Ask corporate treasurers what they think about credit-rating agencies, and you should expect to get an earful. A number of them lament that the process used by the raters isn’t transparent enough; others charge that the raters’ analysts lack knowledge of the companies and industries they’re grading. Still others fire salvos at the agencies’ failure to downgrade Enron and the like more promptly.
But could that hostility be on the wane in 2005? In October, standard-setters at the Madrid-based International Organization of Securities Commissions (IOSCO) published a proposal for a new global code of conduct for raters at Moody’s Investors Service, Standard & Poor’s, Fitch, and Dominion Bond Rating Service. Among their recommendations are that the agencies publish their ratings methodologies, document how they are addressing potential conflicts of interest, and reveal their nondisclosure policies about confidential data.

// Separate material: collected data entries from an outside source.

Relaxed structures from a DFT study of Co(cyclo[CCHCHCHCH]) adsorbed on Co/Si-terminated CoSi2(110)

They can include metastable forms and reference structures, such as a clean host or a free molecule. Learned potentials proposed many of the starting structures, and made any amorphous part.

A slab (C5Co31H4Si60), relaxed in rev-vdW-DF2 with the first 54 atoms held:
100
Lattice="11.3475 0 0 -3.7825 10.6985 0 0 0 25" pbc="T T F"
Co 0 0 6
Si 6.935 0.446 6
Si 9.456 1.337 6
Co 5.043 1.783 6
Si 0.63 2.229 6
Si 3.152 3.12 6
Co -1.261 3.566 6
Si 5.674 4.012 6
Si 8.195 4.904 6
Co 3.783 5.349 6
Si -0.63 5.795 6
Si 1.891 6.687 6
Co -2.522 7.132 6
Si 4.413 7.578 6
Si 6.935 8.47 6
Co 2.522 8.915 6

While IOSCO’s members will debate many of the proposal’s finer points at a technical committee meeting in South Africa in January, it has put a stake in the ground on an important issue: IOSCO doesn’t believe that the raters should be regulated as, for example, the German treasury association was once demanding. Rather it reckons that self-regulation backed by market discipline — not to mention the fear of bad publicity if the code is breached — are sufficient to keep raters in line.
Overoptimistic perhaps, but there have already been signs that self-regulation might work. Moody’s, for one, published a report in July explaining for the first time how it assesses off-balance-sheet exposures. (Its president, Raymond MacDaniel, welcomed the hands-off approach in a letter to IOSCO in November: “Market mechanisms have repeatedly imposed changes in the behavior of our industry and our company.”)
But what do the companies that are the subject of the ratings think? Nick Guest, group treasurer at Stagecoach, a £1.3 billion ($2.5 billion) Scotland-based transportation company, says a code of conduct is badly needed but adds that there are still some contentious areas to be addressed. First, many corporate treasurers say they’d like to participate in the “behind closed doors” rating process of their firms. “This would ensure we are being fairly represented by rating analysts and that committee members fully understand a company’s dynamics,” explains Guest. Second, “we’d clearly want some commitment to the code of conduct embedded in our contractual relationship.” That’s unlikely to happen soon, he grants, not least given a fear of litigation among the raters.
And while Guest also cautions against overregulation, he adds that time will tell “whether the rating agencies are simply improving the perception of the process or are actually improving the process.”